→ **Task**
For each of these statements, say whether it agrees with the text about a mining cadetship below, answering yes or no and quoting the words that decide it: (a) On leaving school, the narrator had a clear plan for the future; (b) The course was expected to include three months in each of four departments; (c) The narrator turned out to have a gift for metallurgy.

→ **Text for analysis**
■ ■ ■ ■ ■ ■ ■

When I left school I had absolutely no idea what I wanted to do with the rest of my life. In this respect, I was quite different from my three elder, more practical, brothers who all knew from a relatively early age in what direction their futures lay.
After considering one option after another, I finally elected to apply for a mining cadetship with the Rhodesian Ministry of Mines – for no other reason than a friend, Nick Bertram, had done this.
Much to my surprise, for my science exam results had been nothing to brag about, I was accepted. I was one of only twelve boys in the country to be selected.
As part of the course, we were expected to spend three months in each of the four departments that made up the Ministry of Mines – Geology, Mining Engineering, Metallurgy and the Office of the Mining Commissioner – to give us a feeling for where our future interest might lie. Depending on how well you performed, the Government would then decide whether to sponsor your further education and where best to send you if they did.
I enjoyed my time in the Geological Survey and the Mining Engineer’s Office (where I spent most of my time in the Mine Surveyor’s Office) but found I had no aptitude for the science of metallurgy and working in the Mining Commissioner’s Office – which mostly involved sitting behind a desk doing lots of paper work – bored the pants off me.
Ironically, many years later as the Rhodesian Bush War was dragging to its inevitable end, I got a job with the Mining Commissioner’s Office in Gwelo (now Gweru). I still found the work soul-destroying but I needed the money especially as it meant I would get back-up pay during my innumerable call-ups with the army.

■ ■ ■ ■ ■ ■ ■

→ **Information supplied**

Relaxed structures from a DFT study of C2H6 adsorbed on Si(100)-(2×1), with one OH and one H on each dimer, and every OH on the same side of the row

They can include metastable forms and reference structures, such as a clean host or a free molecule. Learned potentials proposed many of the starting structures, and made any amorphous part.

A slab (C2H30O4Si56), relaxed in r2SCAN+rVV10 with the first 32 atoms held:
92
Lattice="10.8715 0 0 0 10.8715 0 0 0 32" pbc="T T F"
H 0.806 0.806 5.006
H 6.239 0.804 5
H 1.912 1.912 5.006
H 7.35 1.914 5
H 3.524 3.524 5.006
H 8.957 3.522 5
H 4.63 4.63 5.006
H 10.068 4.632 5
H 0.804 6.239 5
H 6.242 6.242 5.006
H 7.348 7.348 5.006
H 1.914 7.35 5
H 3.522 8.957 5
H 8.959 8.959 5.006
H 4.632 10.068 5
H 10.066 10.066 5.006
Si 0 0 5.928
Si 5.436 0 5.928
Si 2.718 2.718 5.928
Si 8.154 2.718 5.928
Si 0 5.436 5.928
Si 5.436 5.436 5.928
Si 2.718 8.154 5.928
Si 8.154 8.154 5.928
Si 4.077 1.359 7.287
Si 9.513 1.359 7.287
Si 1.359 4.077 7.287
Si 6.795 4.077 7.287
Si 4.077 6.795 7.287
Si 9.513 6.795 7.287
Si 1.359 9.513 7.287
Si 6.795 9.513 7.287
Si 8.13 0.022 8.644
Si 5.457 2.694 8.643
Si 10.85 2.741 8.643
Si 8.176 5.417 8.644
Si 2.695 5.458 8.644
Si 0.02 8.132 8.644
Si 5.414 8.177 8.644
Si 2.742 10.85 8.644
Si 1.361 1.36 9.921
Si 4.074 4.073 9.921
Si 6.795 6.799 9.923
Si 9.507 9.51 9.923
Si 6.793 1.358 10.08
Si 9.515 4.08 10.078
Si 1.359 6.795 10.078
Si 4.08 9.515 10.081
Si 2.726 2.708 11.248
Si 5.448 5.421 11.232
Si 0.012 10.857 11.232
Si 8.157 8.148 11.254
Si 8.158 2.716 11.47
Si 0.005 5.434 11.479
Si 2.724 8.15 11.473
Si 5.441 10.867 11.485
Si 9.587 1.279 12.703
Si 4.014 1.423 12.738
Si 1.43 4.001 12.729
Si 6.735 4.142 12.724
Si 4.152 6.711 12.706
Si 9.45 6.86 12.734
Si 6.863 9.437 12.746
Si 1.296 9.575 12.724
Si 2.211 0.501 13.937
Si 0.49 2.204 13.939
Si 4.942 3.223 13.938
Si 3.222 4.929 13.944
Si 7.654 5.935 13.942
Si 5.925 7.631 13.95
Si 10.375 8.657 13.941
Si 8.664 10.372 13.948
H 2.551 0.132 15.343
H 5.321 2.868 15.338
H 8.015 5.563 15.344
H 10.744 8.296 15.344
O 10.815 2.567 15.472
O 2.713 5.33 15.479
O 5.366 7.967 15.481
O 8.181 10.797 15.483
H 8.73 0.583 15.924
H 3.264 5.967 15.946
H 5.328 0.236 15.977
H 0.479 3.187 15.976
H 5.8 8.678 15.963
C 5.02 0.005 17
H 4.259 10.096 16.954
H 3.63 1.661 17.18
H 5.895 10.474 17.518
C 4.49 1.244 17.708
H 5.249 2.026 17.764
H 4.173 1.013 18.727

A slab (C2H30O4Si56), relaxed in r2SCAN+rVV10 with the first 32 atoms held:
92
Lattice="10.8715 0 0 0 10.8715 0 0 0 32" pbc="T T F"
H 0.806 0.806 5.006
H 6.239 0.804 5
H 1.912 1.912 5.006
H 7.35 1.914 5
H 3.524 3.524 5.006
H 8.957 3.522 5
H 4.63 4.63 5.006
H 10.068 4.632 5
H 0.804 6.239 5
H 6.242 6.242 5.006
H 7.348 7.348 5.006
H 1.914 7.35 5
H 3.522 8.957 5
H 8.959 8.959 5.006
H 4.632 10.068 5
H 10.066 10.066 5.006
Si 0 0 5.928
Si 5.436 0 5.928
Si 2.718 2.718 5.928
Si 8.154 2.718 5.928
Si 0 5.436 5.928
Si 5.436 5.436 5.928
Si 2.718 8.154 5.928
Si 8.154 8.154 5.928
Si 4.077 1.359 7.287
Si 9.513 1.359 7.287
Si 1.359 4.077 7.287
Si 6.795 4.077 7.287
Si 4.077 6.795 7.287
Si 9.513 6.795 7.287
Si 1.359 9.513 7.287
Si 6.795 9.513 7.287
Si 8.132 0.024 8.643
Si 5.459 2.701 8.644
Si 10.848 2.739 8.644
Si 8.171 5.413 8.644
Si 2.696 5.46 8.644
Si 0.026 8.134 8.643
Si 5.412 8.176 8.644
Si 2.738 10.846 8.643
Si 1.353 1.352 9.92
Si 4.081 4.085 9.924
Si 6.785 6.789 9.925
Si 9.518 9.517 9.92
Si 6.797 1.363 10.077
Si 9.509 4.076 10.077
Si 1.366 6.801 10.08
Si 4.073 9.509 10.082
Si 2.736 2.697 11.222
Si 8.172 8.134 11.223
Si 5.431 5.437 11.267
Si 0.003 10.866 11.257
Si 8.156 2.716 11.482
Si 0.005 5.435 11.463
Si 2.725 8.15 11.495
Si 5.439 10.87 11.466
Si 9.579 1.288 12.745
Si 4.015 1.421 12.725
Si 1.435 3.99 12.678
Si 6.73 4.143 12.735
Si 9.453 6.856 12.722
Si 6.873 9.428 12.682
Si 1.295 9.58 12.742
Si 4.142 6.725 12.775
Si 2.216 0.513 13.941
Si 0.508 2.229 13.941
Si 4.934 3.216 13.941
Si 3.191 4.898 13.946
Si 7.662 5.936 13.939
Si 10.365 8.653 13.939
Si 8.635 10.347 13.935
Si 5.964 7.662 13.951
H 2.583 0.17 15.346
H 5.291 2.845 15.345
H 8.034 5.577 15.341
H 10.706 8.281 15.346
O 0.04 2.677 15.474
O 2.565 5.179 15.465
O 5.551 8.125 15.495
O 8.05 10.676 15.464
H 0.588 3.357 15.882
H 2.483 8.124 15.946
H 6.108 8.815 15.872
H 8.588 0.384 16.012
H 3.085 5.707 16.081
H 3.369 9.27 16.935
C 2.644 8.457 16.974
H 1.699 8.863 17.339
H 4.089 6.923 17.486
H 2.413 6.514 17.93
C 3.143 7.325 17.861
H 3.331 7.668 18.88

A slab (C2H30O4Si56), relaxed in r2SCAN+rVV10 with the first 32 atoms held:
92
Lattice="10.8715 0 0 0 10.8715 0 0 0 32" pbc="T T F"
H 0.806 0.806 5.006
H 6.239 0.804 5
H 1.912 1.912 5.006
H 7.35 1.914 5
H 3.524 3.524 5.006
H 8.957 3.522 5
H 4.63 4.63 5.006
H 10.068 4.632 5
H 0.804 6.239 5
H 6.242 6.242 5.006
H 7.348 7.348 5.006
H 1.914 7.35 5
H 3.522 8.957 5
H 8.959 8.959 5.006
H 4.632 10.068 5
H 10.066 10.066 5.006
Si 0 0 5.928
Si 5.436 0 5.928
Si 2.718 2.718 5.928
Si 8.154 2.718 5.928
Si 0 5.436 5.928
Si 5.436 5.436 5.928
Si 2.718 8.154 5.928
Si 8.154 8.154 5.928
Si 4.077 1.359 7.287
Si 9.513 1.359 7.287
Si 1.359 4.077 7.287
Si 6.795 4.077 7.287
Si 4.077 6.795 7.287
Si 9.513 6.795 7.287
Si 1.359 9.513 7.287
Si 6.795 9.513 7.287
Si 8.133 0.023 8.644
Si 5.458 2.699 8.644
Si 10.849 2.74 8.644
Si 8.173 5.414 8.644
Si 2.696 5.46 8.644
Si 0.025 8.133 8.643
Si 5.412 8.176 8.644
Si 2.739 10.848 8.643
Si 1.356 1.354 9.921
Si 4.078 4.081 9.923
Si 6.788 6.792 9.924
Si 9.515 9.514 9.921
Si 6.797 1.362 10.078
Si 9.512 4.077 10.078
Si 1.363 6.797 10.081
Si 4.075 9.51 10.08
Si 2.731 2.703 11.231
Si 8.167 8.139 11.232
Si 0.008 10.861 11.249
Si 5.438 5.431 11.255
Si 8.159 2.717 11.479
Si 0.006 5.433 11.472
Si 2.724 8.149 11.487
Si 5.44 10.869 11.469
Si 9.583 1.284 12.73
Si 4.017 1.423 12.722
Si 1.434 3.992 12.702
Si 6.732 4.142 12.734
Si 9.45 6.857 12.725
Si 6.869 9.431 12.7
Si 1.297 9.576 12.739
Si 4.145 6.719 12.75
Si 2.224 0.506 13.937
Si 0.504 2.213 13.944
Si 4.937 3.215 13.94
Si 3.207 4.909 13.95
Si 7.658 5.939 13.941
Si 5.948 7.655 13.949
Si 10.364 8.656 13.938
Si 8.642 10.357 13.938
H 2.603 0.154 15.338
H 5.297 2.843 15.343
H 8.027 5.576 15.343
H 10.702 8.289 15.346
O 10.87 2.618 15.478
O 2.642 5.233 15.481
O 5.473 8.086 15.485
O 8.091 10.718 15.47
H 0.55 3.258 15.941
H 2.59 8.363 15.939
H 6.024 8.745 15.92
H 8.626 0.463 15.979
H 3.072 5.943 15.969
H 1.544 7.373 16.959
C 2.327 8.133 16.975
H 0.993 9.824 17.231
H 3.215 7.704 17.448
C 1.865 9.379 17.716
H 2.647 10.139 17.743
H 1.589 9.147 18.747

■ ■ ■ ■ ■ ■ ■

→ **Result below**
(a) No: "When I left school I had absolutely no idea what I wanted to do with the rest of my life."
(b) Yes: "we were expected to spend three months in each of the four departments that made up the Ministry of Mines"
(c) No: "found I had no aptitude for the science of metallurgy"